Voice: Three Challenges Muting the Industry
Everyone knows voice is having a moment. Adoption of voice-enabled devices continues to accelerate — billions of devices will be soon mic-enabled, making voice experiences more accessible than ever. It’s not hard to imagine a world where we are constantly immersed in an ambient voice-enabled environment, interacting with voice applications that are as sophisticated as Scarlet Johansson’s virtual persona in the movie Her. Many technologists have conviction that this future state, or some version close to it, will unfold.
But when considering the voice applications we interact with today, experiences like Siri (“Hey Siri, what’s the weather?”), Alexa (“Alexa, play Drake on Spotify”), or automated phone systems (“Can I just speak to an agent, please!?”), it feels like we’re pretty far from virtual assistants that are so good we develop…romantic feelings for them. I would argue that most voice experiences today are actually quite frustrating, killing any magic or feelings of delight as a result. Today, we only trust voice to do the simplest utilitarian tasks possible — ones that have a high likelihood of success. And when we’re forced to do something more complex with voice AI (think looking up your recent bill info when calling a bank), the experience is almost never pleasant.

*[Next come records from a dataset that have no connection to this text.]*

compound  method  shortest distance across the interface [Å]
Fm-3m Rb2O(111)/P4/nmm CaHCl(001) stack, fit 2  ML-r2SCAN+rVV10  3.39
P-3m1 ZrSe2(0001)/P-43m Cu3NbS4(110) stack  ML-r2SCAN+rVV10  2.32
I4/mcm Ta2Si(101)/P6_3/mmc NiSb(10-10) stack  ML-r2SCAN+rVV10  2.44
Im-3m Na(100)/Immm V3B4(110) stack, fit 4  ML-r2SCAN+rVV10  2.57
Immm V3B4(001)/Fm-3m Rb2S(110) stack, fit 3  ML-r2SCAN+rVV10  2.36
Immm Ti3B4(001)/Fm-3m Cu(111) stack, fit 2  ML-r2SCAN+rVV10  2.34
Cmcm SrSn(010)/Fm-3m Mg2Si(111) stack  ML-r2SCAN+rVV10  2.97
Pa-3 PdAs2(110)/P2_13 PtAl(100) stack  ML-r2SCAN+rVV10  2.41
Cmcm CrB(021) on P21/c MoO2(010)  ML-r2SCAN+rVV10  1.51
Pmmn Cu3Al(001)/Cm ScAl3N4(010) [wurtzite (11-20)] stack  ML-r2SCAN+rVV10  1.88
Pm-3m PdCu3(110)/Pca2_1 HfO2(110) stack  ML-r2SCAN+rVV10  1.95
P4/nmm LaOBr(001) on Pnnm RuAs2(010), fit 3  ML-r2SCAN+rVV10  3.17
I4/mmm Sr2ZnN2(001) on Fd-3m Ge(110)  ML-r2SCAN+rVV10  2.40
Cmc21 K2S3(100) on P63/mmc WSe2(0001)  ML-r2SCAN+rVV10  3.27
Pnnm InS(010)/Fm-3m Xe(100) stack  ML-r2SCAN+rVV10  3.86
P-6m2 TaN(10-10)/I4_1/amd YVO4(110) stack  ML-r2SCAN+rVV10  2.04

ML estimates for possibly hypothetical materials (not calculations).

* V3Mo7WO29 [R3], at 300 K: ML-r2SCAN phonon thermal conductivity of the isotopically pure crystal 2.03 W/(m·K)
* PaCoGe [F-43m]: ML-r2SCAN+rVV10 κL (avg., isotopically pure, 300 K, r2SCAN-BTE) 4.4 W/(m·K)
A fitted model's guesses for possibly hypothetical materials (not calculations)

Ag2MgSnSe2S2 (Fmm2), F on Se's site, in the growth that favours it most; ML-r2SCAN+rVV10 with HSE06 band edges (remark: further charges may be stable); formation energy with the Fermi level at midgap 1.73 eV
crystalline W<sub>3</sub>Mo/a-ZrO<sub>2</sub> stack; ML-r²SCAN (remark: a learned potential made the glass; this method failed a lab check); effective workfunction Φ<sub>eff</sub> 3.99 eV
Ca<sub>2</sub>SnO<sub>2</sub>S<sub>2</sub> (C2/m, monoclinic), point defect Ba<sub>Sn</sub>; ML-r2SCAN with HSE06 band edges (remark: further charges may be stable); transition level ε(+/0) measured from the VBM 0.81 eV
ZrNCl (Pmmn, orthorhombic); ML-r2SCAN and r2SCAN+rVV10; static dielectric constant κ 17.9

Voice experiences will eventually meet their potential. However, there are some core problems in the space that need to be solved before we can move forward. Below is my take on some of the biggest ones.

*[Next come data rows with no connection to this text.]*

Approximate values from a learned model for possibly hypothetical materials:

With ML-r2SCAN shifted to the HSE06 gap, we obtain for SrZnB$_2$O$_5$ (C2, No. 5) a direct optical absorption onset E$_{onset}$ at 1 μm⁻¹ of 6.16 eV.
Calculations on Hf$_5$Bi$_2$ (C2/c, No. 15) with ML-r2SCAN yield an optical reflectivity R at 450 nm of 50.1 %.
Calculations on AgGe2S4 (Fd-3m) with ML-r2SCAN yield an optical reflectivity R at 550 nm of 28.6 %.
With ML-r2SCAN, we obtain for Pt$_2$CaAu (R$\bar{3}$m, No. 166) a fraction of incident sunlight absorbed by an opaque specimen of 38.2 %.
Calculations on RuCoSn$_2$ (P$\bar{3}$m1, No. 164) with ML-r2SCAN yield a crystallographic density D$_x$ of 9.4 g/cm3.
Calculations on MnFe$_3$SeO$_6$F$_5$ (P$\bar{3}$m1, No. 164) with ML-r2SCAN+U yield an energy separation to the next valence band of the same spin of 0.005 eV.
With ML-r2SCAN, we obtain for Zn$_3$Pd$_3$Mn (R$\bar{3}$m, No. 166) an optical reflectivity R at 650 nm of 65.4 %.
With ML-r2SCAN, we obtain for MgO$_2$ (C2/c, No. 15) a ν of the strongest IR band of 388 1/cm.
Calculations on La$_8$Au$_2$Zn (C2/m, No. 12) with ML-r2SCAN yield an ε$_2$^inter(1.5 eV) of 34.5.
Calculations on PbZrF$_6$ (Cmme, No. 67) with ML-r2SCAN shifted to the HSE06 gap + spin-orbit coupling yield a n(0) of 1.70.
With ML-r2SCAN, we obtain for CuSe (P6$_3$/mmc, No. 194) an energy advantage of parallel spin alignment over the best alternative arrangement of -4 meV per magnetic atom.
With ML-r2SCAN, we obtain for Ga$_2$CrO$_6$ (Pbcn, No. 60) a maximum on-site magnetic moment of 1.54 μ_B.
Calculations on ScHfIrGa (P4mm) with ML-r2SCAN yield a R at the reflectance dip of 44.1 %.
With ML-r2SCAN, we obtain for Sr$_3$Bi$_3$SbPd$_5$ (Cmcm, No. 63) a density of states at the Fermi level of 0.384 per eV per atom.
Calculations on the (010) surface of Sr$_3$Si$_3$Zn (Cmcm, No. 63) with ML-r2SCAN yield a tensile surface stress τ averaged over in-plane directions of 0.83 N/m.
Calculations on Sc$_2$W (C2/m, No. 12) with ML-r2SCAN yield an optical reflectivity R at 450 nm of 50.9 %.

At the ML-r2SCAN+rVV10 level, a (0001)-oriented surface of Ti3NiSnTeO12 in P312 shows an ionization potential of 7.62 eV. According to ML-r2SCAN+rVV10, Zn2BeSe3 in Imm2 (remark: without LO-TO splitting) has a highest zone-center phonon frequency of 488 cm⁻¹.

Within ML-r²SCAN with HSE06 band edges, SiGe(001) covered by NbCr2 (remark: this method failed a lab check) is found to have an electron barrier of 0.6 eV.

Design is an often undervalued element in product development, and this certainly is the case with voice experiences. Designing delightful voice experiences takes A LOT of design work. Without some mega powerful general AI that can handle almost any situation, these conversations need to have rigid conversational paths that are designed with great care. There’s no way around it. Thoughtful design is what prevents voice experiences from breaking all the time, and it is also what helps repair voice experience when something goes wrong (in conversational design, this is called a “sad path”). Not many people in the world are good at voice design, and I don’t expect that to change. So my view is that in order for more useful voice experiences to come to market, we need software that does the design work for us. Think about how Squarespace does this for websites. Squarespace offers beautifully designed web templates that business users can conform to the style of their brand with very minimal effort. Nothing similar exists for the voice medium — I believe that it will soon and once it does, we’ll see many more compelling voice experiences than we do today. Right now, we have great tools like Voiceflow, Botsociety, and Botmock, that help with the design, prototyping, and to some extent, the deployment process. However, they are more like blank canvases that require the user to do all of the thinking around design (similar to Figma or Sketch). We need something more like Squarespace that helps non-experts get in on the action, too. Until then, only the most technical folks — engineers and designers — have ability to build applications for this medium.
Access to Data
In order for voice apps to be personalized and for them to execute useful actions, these apps need access to databases. One simple example of this would be a pizza ordering voice experience for a local pizza shop. In order to be useful, this app at a minimum would need to be able to place an order in the restaurant’s order management system. It would be even more useful if it could look up a customer in the customer database and automatically identify said customer via voiceprint or some other method. This sounds straightforward in theory but in practice is actually quite challenging. Businesses’ data is fragmented across different cloud solutions that have varying levels of openness…some of which do not surface their data via API at all. Even more challenging, many businesses still use on premise solutions (clutches pearls). Connecting to the requisite data will be a huge bottleneck for adoption of voice AI. The businesses that benefit from this technology first will be businesses using cloud native software that is easy to integrate with. There are some promising solutions to this problem that I will write about in future posts.
Dominant Voice Devices & Ecosystems
On which types of devices and in which voice ecosystems will most voice interactions take place? It’s still unclear which will be the dominant voice device and which will be the dominant voice ecosystem. This is important because it influences which platforms developers and creatives are incentivized to build for, which in turn influences where consumers will engage. While there are a plethora of voice apps for Alexa and Google Assistant, have yet to see a “killer app” built explicitly for voice devices. Right now, the telephone (automated voice systems) is still the biggest voice channel by far. It’s not the ideal medium because the sound quality is poor, but what’s nice about it is customers are already using this channel to interact with businesses, and these experiences can live outside of the restrictive voice ecosystems of Alexa, Google Assistant, etc. Discovery is also easier with telephony than it is with voice speaker apps — a business can slap a phone number anywhere they want and point their customers to it. You even could have different phone numbers for different use cases with specialized virtual agents living on each number: “call this number to give us feedback, call this number for customer service, call this number to get some product advice, etc..”. Beyond telephony, I do think that a mobile-first voice platform has to emerge. There is a big gap in mobile-first voice experiences right now, and most developers are thinking about voice solely in terms of voice speakers in the home or in the car at the moment. Maybe Alexa / Google Assistant will start to prioritize mobile…or maybe someone else will seize this opportunity and dominate the mobile-first use case. Only time will tell!